Text passage Start Marker

// Given a binary tree, find a minimum path sum from root to a leaf.
//
// For example, the minimum path in this tree is[10, 5, 1, -1], which has sum 15.
//
// 10
// / \
// 5 5
// \ \
// 2 1
// /
//-1
#include <iostream>
#include <string>
#include <vector>
#include <stack>
#include <algorithm>
using namespace std;
class Node
{
public:
Node(int val)
{
data = val;
}
int data;
Node* right;
Node* left;
};
void LeafPathRecurs(Node* node, int *minSum, int currSum, Node** targetNode)
{
if (node == nullptr)
return;
currSum = currSum + node->data;
// check for leaf node
if (node->left == nullptr && node->right == nullptr)
{
if (currSum < *minSum)
{
*minSum = currSum;
*targetNode = node;
}
}
LeafPathRecurs(node->left, minSum, currSum, targetNode);
LeafPathRecurs(node->right, minSum, currSum, targetNode);
}
bool getPath(Node* root, Node* target_leaf)
{
if (root == nullptr)
return false;
if (root == target_leaf ||
getPath(root->left, target_leaf) ||
getPath(root->right, target_leaf))
{
printf("%d ", root->data);
return true;
}
return false;
}
int MinLeafPath(Node* root)

Text passage End Marker

[Problem to work on]
Use the code on the minimum path sum in a binary tree to answer these:
(a) What sum does the opening comment give for the path [10, 5, 1, -1]?
(b) What are the names of the two Node* members declared in the class Node?
(c) What does getPath return when root == nullptr?

Data listing Start Marker

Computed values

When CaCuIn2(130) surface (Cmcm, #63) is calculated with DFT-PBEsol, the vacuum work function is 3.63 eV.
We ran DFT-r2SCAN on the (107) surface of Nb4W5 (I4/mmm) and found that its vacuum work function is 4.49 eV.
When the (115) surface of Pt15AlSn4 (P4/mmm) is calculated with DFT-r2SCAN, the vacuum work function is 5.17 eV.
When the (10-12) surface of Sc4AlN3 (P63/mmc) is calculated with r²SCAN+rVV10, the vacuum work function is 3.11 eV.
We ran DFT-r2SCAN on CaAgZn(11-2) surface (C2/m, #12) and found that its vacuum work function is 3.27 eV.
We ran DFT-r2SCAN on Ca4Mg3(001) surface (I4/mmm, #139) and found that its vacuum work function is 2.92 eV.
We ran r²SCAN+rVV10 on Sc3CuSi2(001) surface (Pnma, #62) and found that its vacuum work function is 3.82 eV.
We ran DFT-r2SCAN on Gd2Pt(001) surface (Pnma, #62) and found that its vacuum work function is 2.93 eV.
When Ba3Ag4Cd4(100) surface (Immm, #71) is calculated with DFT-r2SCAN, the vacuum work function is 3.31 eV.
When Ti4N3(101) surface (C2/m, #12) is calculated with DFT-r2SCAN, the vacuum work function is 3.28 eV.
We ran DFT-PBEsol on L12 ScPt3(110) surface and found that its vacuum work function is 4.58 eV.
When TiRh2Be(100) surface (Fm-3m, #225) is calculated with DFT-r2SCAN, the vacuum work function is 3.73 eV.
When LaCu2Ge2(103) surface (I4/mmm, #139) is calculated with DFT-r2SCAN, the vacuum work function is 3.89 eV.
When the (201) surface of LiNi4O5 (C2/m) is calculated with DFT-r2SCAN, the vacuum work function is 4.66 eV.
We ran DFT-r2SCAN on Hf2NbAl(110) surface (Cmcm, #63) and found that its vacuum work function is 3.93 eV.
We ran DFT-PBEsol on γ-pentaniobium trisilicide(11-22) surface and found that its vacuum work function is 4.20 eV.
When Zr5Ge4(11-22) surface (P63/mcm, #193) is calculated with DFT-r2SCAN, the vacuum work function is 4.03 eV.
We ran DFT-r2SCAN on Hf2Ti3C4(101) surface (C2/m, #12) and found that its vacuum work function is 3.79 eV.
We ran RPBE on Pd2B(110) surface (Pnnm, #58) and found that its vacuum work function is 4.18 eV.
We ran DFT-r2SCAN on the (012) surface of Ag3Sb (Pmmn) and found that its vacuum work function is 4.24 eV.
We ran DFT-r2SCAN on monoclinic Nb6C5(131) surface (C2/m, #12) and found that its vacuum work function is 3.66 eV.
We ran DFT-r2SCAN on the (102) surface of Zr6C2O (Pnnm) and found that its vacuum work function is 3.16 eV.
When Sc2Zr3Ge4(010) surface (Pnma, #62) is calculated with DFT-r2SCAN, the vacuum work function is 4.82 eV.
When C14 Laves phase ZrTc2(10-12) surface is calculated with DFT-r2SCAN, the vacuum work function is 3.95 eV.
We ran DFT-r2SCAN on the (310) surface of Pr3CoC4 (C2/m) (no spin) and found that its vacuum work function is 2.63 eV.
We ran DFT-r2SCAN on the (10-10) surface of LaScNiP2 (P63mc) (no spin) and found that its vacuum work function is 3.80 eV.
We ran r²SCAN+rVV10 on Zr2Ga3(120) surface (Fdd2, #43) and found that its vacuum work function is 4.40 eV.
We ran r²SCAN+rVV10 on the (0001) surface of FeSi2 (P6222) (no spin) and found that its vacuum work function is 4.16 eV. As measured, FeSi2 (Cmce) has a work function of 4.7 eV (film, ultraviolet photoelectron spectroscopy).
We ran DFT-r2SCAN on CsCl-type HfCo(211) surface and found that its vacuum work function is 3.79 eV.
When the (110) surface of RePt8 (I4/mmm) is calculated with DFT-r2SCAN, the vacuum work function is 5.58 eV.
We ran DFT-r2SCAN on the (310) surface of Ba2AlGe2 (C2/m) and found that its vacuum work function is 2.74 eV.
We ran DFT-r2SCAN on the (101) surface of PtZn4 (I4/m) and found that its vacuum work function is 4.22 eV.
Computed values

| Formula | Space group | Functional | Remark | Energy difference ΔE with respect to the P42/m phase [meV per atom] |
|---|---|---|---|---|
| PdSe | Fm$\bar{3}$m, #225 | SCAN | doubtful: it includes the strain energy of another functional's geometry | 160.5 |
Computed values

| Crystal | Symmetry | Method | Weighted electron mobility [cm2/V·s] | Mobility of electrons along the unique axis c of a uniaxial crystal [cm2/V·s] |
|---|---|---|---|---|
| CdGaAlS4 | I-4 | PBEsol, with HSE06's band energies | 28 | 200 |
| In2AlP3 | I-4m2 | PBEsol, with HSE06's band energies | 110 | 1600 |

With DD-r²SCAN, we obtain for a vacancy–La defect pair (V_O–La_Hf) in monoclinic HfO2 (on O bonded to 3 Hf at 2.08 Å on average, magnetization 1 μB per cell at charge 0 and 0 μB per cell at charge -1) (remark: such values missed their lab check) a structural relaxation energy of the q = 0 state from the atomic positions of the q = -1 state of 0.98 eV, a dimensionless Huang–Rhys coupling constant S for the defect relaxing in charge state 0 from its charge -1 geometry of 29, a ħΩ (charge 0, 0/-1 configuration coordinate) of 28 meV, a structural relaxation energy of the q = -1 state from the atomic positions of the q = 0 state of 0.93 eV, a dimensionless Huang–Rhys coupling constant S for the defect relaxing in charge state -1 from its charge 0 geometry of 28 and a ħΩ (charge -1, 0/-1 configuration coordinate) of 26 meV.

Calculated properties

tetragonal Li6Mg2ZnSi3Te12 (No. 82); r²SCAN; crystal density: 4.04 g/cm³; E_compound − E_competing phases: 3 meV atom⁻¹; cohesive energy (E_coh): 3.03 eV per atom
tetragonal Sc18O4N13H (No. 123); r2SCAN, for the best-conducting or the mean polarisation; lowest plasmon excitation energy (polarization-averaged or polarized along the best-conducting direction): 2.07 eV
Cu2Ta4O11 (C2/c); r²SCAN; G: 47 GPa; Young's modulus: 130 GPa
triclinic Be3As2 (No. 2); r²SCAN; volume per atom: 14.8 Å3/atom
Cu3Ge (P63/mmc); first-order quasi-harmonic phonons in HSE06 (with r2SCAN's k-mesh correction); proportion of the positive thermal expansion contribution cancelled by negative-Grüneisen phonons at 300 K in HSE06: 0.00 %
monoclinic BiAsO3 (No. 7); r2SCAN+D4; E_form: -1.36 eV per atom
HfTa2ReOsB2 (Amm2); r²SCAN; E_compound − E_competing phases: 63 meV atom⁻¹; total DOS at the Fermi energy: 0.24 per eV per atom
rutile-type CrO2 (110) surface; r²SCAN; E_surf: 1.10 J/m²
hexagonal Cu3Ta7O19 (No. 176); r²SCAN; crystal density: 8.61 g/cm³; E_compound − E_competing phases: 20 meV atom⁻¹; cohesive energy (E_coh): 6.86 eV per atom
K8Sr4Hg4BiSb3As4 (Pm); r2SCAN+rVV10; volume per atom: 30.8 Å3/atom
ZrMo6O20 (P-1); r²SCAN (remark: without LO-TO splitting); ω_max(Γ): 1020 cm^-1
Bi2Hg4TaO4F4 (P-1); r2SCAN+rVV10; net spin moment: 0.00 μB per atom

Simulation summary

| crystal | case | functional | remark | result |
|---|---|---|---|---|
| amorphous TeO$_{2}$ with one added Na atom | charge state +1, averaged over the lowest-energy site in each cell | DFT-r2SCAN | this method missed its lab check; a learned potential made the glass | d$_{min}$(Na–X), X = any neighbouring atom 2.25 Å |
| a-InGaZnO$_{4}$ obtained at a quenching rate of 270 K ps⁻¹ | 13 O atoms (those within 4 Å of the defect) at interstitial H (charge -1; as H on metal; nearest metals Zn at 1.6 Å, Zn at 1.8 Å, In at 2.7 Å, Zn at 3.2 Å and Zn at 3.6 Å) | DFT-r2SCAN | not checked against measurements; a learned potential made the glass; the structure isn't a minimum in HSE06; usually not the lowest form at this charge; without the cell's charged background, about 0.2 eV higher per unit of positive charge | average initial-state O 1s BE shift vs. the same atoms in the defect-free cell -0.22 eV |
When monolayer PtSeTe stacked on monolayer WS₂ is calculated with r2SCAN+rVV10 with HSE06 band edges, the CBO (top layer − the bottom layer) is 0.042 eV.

Data listing End Marker
Data listing Start Marker

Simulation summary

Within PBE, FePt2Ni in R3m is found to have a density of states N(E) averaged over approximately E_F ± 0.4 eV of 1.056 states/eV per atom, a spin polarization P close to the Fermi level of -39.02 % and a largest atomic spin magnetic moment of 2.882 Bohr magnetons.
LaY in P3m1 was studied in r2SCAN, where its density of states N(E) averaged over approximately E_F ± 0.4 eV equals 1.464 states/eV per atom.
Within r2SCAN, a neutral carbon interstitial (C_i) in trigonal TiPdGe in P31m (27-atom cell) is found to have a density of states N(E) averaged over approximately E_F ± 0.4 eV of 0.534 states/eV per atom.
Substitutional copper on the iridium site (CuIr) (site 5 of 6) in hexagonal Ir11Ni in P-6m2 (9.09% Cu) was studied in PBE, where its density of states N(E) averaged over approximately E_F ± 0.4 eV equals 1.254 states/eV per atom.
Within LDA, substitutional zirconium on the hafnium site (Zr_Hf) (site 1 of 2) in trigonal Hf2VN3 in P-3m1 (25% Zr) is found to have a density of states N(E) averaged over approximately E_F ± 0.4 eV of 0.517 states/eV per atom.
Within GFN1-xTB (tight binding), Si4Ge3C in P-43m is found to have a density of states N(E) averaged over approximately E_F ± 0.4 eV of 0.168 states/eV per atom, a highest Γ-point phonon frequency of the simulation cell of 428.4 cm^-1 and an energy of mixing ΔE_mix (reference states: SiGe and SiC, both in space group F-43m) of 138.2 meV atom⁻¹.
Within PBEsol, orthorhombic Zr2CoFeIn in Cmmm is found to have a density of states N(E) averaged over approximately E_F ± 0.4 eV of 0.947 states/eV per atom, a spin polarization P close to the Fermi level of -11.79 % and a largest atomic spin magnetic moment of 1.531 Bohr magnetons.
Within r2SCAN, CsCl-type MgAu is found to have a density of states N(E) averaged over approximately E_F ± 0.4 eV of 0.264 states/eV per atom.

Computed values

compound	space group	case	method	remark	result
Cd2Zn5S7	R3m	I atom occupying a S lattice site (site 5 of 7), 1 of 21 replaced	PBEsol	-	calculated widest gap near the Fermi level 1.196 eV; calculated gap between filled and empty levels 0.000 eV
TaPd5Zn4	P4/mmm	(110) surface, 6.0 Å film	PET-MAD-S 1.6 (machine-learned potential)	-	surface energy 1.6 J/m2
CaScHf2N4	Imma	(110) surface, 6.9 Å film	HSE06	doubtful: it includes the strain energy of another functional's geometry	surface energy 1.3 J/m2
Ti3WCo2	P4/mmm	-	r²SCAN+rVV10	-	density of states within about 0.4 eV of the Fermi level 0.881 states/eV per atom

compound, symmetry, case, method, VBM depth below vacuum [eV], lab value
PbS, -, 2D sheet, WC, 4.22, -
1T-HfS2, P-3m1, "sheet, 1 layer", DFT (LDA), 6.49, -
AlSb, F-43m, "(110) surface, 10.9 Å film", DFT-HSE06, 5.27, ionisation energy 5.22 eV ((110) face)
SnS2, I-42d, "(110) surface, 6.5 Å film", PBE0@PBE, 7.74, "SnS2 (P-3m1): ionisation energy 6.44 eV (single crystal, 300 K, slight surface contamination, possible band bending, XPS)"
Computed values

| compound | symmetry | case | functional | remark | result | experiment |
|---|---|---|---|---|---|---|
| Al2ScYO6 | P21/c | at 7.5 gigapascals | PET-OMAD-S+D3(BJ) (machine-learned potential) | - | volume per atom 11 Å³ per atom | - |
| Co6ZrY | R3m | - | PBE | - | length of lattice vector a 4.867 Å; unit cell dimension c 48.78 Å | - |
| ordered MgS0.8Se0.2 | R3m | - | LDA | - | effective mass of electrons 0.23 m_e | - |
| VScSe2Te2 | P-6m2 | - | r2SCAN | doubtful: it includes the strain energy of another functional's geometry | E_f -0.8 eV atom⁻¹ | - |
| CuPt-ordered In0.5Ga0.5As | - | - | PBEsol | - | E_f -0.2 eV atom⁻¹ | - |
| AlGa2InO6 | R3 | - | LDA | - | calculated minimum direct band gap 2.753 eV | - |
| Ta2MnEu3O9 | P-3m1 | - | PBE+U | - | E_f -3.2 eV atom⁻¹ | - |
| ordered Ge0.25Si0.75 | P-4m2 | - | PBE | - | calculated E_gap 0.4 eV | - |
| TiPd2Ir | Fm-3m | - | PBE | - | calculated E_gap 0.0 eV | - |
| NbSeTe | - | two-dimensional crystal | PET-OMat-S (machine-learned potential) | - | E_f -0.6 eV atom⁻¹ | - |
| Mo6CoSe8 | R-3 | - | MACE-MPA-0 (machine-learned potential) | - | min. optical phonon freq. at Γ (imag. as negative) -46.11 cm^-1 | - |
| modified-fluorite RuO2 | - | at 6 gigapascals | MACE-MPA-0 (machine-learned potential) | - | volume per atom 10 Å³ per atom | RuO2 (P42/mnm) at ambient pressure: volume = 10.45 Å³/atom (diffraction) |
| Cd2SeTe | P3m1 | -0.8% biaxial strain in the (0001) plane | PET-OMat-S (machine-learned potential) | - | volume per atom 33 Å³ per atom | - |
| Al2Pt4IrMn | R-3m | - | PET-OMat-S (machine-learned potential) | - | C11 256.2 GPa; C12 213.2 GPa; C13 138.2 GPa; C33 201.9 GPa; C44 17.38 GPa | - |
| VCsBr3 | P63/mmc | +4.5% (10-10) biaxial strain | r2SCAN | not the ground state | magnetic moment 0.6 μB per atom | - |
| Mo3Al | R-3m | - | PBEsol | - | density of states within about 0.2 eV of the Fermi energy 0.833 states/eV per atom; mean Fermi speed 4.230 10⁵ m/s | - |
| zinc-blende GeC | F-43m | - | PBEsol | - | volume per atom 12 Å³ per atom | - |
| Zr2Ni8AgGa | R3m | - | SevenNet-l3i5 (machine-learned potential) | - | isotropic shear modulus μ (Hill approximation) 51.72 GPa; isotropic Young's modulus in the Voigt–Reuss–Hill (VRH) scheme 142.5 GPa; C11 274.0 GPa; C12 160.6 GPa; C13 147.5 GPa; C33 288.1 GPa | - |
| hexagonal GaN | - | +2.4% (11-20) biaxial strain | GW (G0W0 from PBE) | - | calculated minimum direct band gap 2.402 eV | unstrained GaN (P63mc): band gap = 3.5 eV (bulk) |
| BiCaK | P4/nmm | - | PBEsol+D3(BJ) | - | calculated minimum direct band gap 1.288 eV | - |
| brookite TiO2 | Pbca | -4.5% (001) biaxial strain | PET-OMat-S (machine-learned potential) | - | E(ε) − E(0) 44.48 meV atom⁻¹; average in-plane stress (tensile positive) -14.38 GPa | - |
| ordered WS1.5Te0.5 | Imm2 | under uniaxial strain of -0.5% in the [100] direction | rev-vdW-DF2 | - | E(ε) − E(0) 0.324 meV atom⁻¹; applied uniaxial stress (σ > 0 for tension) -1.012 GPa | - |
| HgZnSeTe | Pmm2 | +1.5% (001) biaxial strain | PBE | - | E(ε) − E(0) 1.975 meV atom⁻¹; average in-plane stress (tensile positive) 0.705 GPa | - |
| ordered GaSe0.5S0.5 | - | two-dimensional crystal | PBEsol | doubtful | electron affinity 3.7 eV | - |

Data listing End Marker

[Exercise answer]
(a) 15
(b) right and left
(c) false